La schiavitu’ moderna continua ad esistere e a contare un popolo di millioni di persone, escluse dai sistemi dell’economia formale, intrappolati in un’invisibilita’ sconcertante. Frutto di un modello commerciale che esternalizza i costi, a beneficio del prezzo finale, pagato dalle societa’ ricche, la schiavitu’ e’ il pianto di una societa’ inequa. In versione inglese, riprodotto dal portale accademico, The Conversation, un’inquiesta sul mondo del “human trafficking”, oggi.
When Indra Nooyi, chairman and CEO of PepsiCo, was speaking at the World Economic Forum in Davos in January this year, she called on business leaders and industry captains to change the dialogue from “what we do with the money we make” to “how we make the money”. The idea was that companies can run in an ethical way and be profitable at the same time. Even better, we think, if companies tightly focus their energies to concentrate on areas where genuine change can be made.

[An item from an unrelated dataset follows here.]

Calculated properties

HSE06 on r2SCAN geometries predicts that one excess Ag atom in hydrogenated a-Si with 10% H (charge state 0, averaged over the lowest-energy site in each cell) (remark: not checked against measurements; a learned potential made the glass; charge or spin leaves the guest in some cells; the glass settled further in some cells) has a solution energy (atomic Ag reference) of -1.82 eV. r2SCAN+rVV10 gives one NO molecule in a-SiCN:H with 39 at.% H (modeled as Si36N22C28H54) (guest in the most stable position of one cell, its centre 2.8 Å from the nearest atom of the empty glass, nearest guest–host pair N–H at 2.51 Å) (remark: not checked against measurements; the glass is a bond-switching model; the search can miss sites where the gas takes an electron or reacts) a solution energy (relative to the free gas, negative if bound) of -0.36 eV and a zero-point energy correction to the solution energy of 0.02 eV. HSE06 on r2SCAN geometries gives an added Zn atom in organosilicate glass (SiCOH), methyl-to-silicon ratio 2:3 (total charge +1, E_F halfway between the band edges, sample mean over cells with the metal at each cell's lowest-energy site) (remark: not checked against measurements; the glass is a bond-switching model) a solution energy (atomic Zn reference) of 1.10 eV. DD-PBE0 on r2SCAN geometries gives an extra Cd atom in organosilicate glass (SiCOH) with CH2 as a quarter of its bridges (total charge +1, E_F halfway between the band edges, sample mean over cells with the metal at each cell's lowest-energy site) (remark: not checked against measurements; the glass is a bond-switching model) a solution energy (atomic Cd reference) of 1.06 eV. RPBE on r2SCAN geometries predicts that substitutional Li on the Ti site (LiTi) in titanium(III) nitride in Fm-3m, #225 (remark: not checked against measurements) has a dissolution energy of Li with elemental bulk Li and Ti as reference states of 1.11 eV. RPBE on r2SCAN geometries gives an extra Na atom in amorphous Ta50C25N25 (relaxed from the largest voids, mean over sites) (remark: not checked against measurements; a learned potential made the glass; the glass settled further at some sites) an incorporation energy with respect to bulk Na of 1.56 eV. RPBE on r2SCAN geometries gives Mn in an interstitial position (Mn(i)) in dititanium nitride in P42/mnm, #136 (remark: not checked against measurements) an E_sol(Mn) vs. bulk Mn of 3.74 eV. optB86b-vdW on r2SCAN geometries predicts that Ta on Ti's site in TiSi2 in Fddd (rich limits set by the pure elements or spontaneous vacancies, ignoring other compounds) (remark: not checked against measurements) has a heat of solution of bulk tantalum at the Ti-rich limit of 0.19 eV and a heat of solution of bulk tantalum at the Si-rich limit of -1.46 eV. rev-vdW-DF2 on r2SCAN+rVV10 geometries gives one CO molecule in Si36O75H6 model of amorphous SiO2 with a 1:6 OH-to-Si ratio (guest in the most stable position of one cell, its centre 3.17 Å from the nearest atom of the empty glass, nearest guest–host pair C–O at 3.15 Å) (remark: not checked against measurements; the glass is a bond-switching model) a solution energy (relative to the free gas, negative if bound) of -0.29 eV. r2SCAN predicts that substitutional Ni on the Zr site (NiZr) in zirconium boride in P6/mmm, #191 (element-rich limits at μ_i = μ_i(pure element) or where a vacancy formation energy reaches zero, other compounds neglected) (remark: not checked against measurements; may not be converged with the cell's size) has a heat of solution of bulk nickel at the Zr-rich limit of 4.60 eV and a heat of solution of bulk nickel at the B-rich limit of 1.40 eV. PBEsol on r2SCAN geometries gives Ru_i in amorphous MgSiO3 (total charge +2, E_F halfway between the band edges, sample mean over cells with the metal at each cell's lowest-energy site) (remark: not checked against measurements; a learned potential made the glass; the glass settled further in some cells) an incorporation energy with respect to bulk Ru of 4.49 eV and a solution energy (atomic Ru reference) of -3.28 eV. r2SCAN+rVV10 gives one H2 molecule in amorphous phase of Si3N4 (guest in the most stable position of one cell, its centre 2.68 Å from the nearest atom of the empty glass, nearest guest–host pair H–N at 2.50 Å) (remark: not checked against measurements; a learned potential made the glass; for the intact gas, which may also react with the glass) a solution energy (relative to the free gas, negative if bound) of 0.01 eV and a zero-point energy correction to the solution energy of 0.13 eV. HSE06 on r2SCAN geometries predicts that an extra In atom in amorphous SiO2 (charge 0, mean over cells' lowest sites) (remark: not checked against measurements; a learned potential made the glass) has a solution energy (atomic In reference) of 0.01 eV. r2SCAN+rVV10 on r2SCAN geometries gives an added Bi atom in organosilicate glass (SiCOH), methyl-to-silicon ratio 2:3 (total charge +2, E_F halfway between the band edges, sample mean over cells with the metal at each cell's lowest-energy site) (remark: not checked against measurements; the glass is a bond-switching model) an incorporation energy with respect to bulk Bi of 4.86 eV and a solution energy (atomic Bi reference) of 2.32 eV. RPBE on r2SCAN geometries predicts that Ru_i in amorphous Mo2C (optimized from starting points in the largest free-volume pockets, avg. over sites) (remark: not checked against measurements; a learned potential made the glass) has an incorporation energy with respect to bulk Ru of 0.88 eV. r2SCAN+rVV10 predicts that one H2 molecule in a-SiBCN containing 8 at.% H (Si28B24N54C8H10 cell) (lowest-energy site in one cell, centered 2.39 Å from the nearest atom of the pristine glass, shortest H–H contact 2.31 Å) (remark: not checked against measurements; the glass is a bond-switching model; for the intact gas, which may also react with the glass) has a solution energy (relative to the free gas, negative if bound) of -0.19 eV and a zero-point energy correction to the solution energy of 0.07 eV. DD-PBE0 on r2SCAN geometries gives an added La atom in organosilicate glass (SiCOH), methyl-to-silicon ratio 2:3 (charge state 0, averaged over the lowest-energy site in each cell) (remark: not checked against measurements; the glass is a bond-switching model) a solution energy (atomic La reference) of -2.42 eV. PBEsol on rescaled r2SCAN geometries predicts that F in an interstitial position (F(i)) in iridium(IV) oxide in P42/mnm, #136 (energetically preferred site, F with 2 Ir and 6 O neighbors, HF as the F source, H2 released) (remark: not checked against measurements) has an E_sol (no ZPE) of 4.64 eV and a solution energy including r2SCAN zero-point energy of 4.60 eV. r2SCAN predicts that one H atom captured by the Ni monovacancy in nickel monoaluminide in Pm-3m, #221 (hydrogen uptake from gaseous H2 at a site bordered by 1 Ni, counting the cost of creating the vacancy by moving one Ni to its elemental phase) (remark: not checked against measurements) has an E_sol (no ZPE) of 1.49 eV and a ZPE-corrected solution energy of 1.54 eV. r2SCAN on r2SCAN+rVV10 geometries gives one H2 molecule in porous organosilicate glass (SiCOH) with two methyl groups to three Si (modelled as Si27C18O45H54) (at one cell's lowest site, centred 3.04 Å from the nearest atom of the undisturbed glass, closest contact H to O 2.78 Å) (remark: not checked against measurements; the glass is a bond-switching model) a solution energy (relative to the free gas, negative if bound) of -0.04 eV. rev-vdW-DF2 on r2SCAN+rVV10 geometries gives one H2O molecule in a-SiCN:H with 21 at.% H (modeled as Si46N32C26H28) (lowest-energy site in one cell, centered 1.9 Å from the nearest atom of the pristine glass, shortest H–H contact 1.59 Å) (remark: not checked against measurements; the glass is a bond-switching model; for the intact gas, which may also react with the glass) a solution energy (relative to the free gas, negative if bound) of -0.50 eV. r2SCAN+rVV10 on r2SCAN geometries gives an extra Al atom in amorphous Si4O5N2 (charge +2, Fermi level at mid-gap, mean over cells' lowest sites) (remark: not checked against measurements; a learned potential made the glass; charge or spin leaves the guest in some cells) an incorporation energy with respect to bulk Al of 2.02 eV and a solution energy (atomic Al reference) of -1.72 eV. r2SCAN gives one B atom captured by the C monovacancy in Ti2AlC in P63/mmc, #194 (B with 6 Ti neighbors, incl. vacancy formation, μ_B from α-B, μ_C from elemental C) (remark: not checked against measurements) an E_sol (no ZPE) of 1.58 eV. RPBE on r2SCAN geometries gives substitutional Zn on the Si site (ZnSi) in moly disilicide in I4/mmm, #139 (remark: not checked against measurements; may not be converged with the cell's size) a dissolution energy of Zn with elemental bulk Zn and Si as reference states of 0.94 eV. PBEsol on r2SCAN geometries gives Al_i in amorphous Ga2O3 (total charge +3, E_F halfway between the band edges, sample mean over cells with the metal at each cell's lowest-energy site) (remark: not checked against measurements; a learned potential made the glass) an incorporation energy with respect to bulk Al of -6.01 eV and a solution energy (atomic Al reference) of -9.81 eV. r2SCAN+rVV10 predicts that one He atom in amorphous InGaZnO4 (at one cell's lowest site, centred 2.2 Å from the nearest atom of the undisturbed glass, closest contact He to O 2.32 Å) (remark: not checked against measurements; a learned potential made the glass) has a solution energy (relative to the free gas, negative if bound) of 0.34 eV and a zero-point energy correction to the solution energy of 0.05 eV. HSE06 on r2SCAN geometries gives an extra Rh atom in hydrogenated amorphous silicon carbide (SiC:H) with 42% H (charge +3, Fermi level at mid-gap, mean over cells' lowest sites) (remark: not checked against measurements; the glass is a bond-switching model) a solution energy (atomic Rh reference) of 0.80 eV. optB86b-vdW on r2SCAN geometries gives Ti in an interstitial position (Ti(i)) in dimolybdenum nitride in I41/amd, #141 (remark: not checked against measurements; the host's order may not be its lowest; the perfect host can distort, which makes this less sure; a lower, rearranged form of the interstitial may be missing) an E_sol(Ti) vs. bulk Ti of 4.39 eV. r2SCAN predicts that Ta on Zr's site in ZrN in Fm-3m (remark: not checked against measurements) has a dissolution energy of Ta with elemental bulk Ta and Zr as reference states of 1.93 eV. RPBE on rescaled r2SCAN geometries gives one B atom captured by the Al monovacancy in cobalt monoaluminide in Pm-3m, #221 (B with 8 Co and 6 Al neighbors, incl. vacancy formation, μ_B from B2H6 with H2 released, μ_Al from pure Al) (remark: not checked against measurements; run without spin, though r2SCAN would give the crystal moments) an E_sol (no ZPE) of 2.17 eV and a solution energy including r2SCAN zero-point energy of 1.78 eV. rev-vdW-DF2 on r2SCAN+rVV10 geometries predicts that one H2O molecule in amorphous Si2N2O (at one cell's lowest site, centred 2.23 Å from the nearest atom of the undisturbed glass, closest contact H to N 1.69 Å) (remark: not checked against measurements; a learned potential made the glass; for the intact gas, which may also react with the glass) has a solution energy (relative to the free gas, negative if bound) of -0.63 eV. r2SCAN on r2SCAN+rVV10 geometries gives one He atom in amorphous phase of SiO2 (guest in the most stable position of one cell, its centre 3.03 Å from the nearest atom of the empty glass, nearest guest–host pair He–O at 3.04 Å) (remark: not checked against measurements; a learned potential made the glass) a solution energy (relative to the free gas, negative if bound) of 0.00 eV.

This may sound like old wine packaged in a new bottle – after all, many organisations have been practising corporate social responsibility (CSR) for a long time, with very little real impact. This is not that surprising. Such efforts are often a response to external pressure and are designed to enhance a company’s reputation, rather than re-orient a firm to make social benefits a part of business decisions. The CSR departments get a budget, but it is not being put to good enough use.
Businesses that truly care about wider society should be taking aim at particular examples of social injustice and using their corporate muscle to eradicate it. Sadly, there is a lot of social injustice to choose from. Here, we would like to pinpoint one of the biggest ones: human trafficking and forced labour. Most of us associate trafficking with human trafficking for sexual exploitation. Yet, according to the latest UN report, there is more forced labour than any other form of human exploitation in Africa, the Middle East, South and East Asia as well as the Pacific.
Out of sight
Human trafficking is an issue that we don’t see and therefore it is remote to many of us – so far removed from our daily lives that we are mostly unconcerned with it. Nevertheless, we are all implicated. We all have mobile phones that contain an ingredient called coltan. Coltan is only available from mines in Democratic Republic of the Congo rife with slavery and child labour. While we may be surprised to read this, there is a good chance that products that fill our shops in the developed world are the result of forced labour.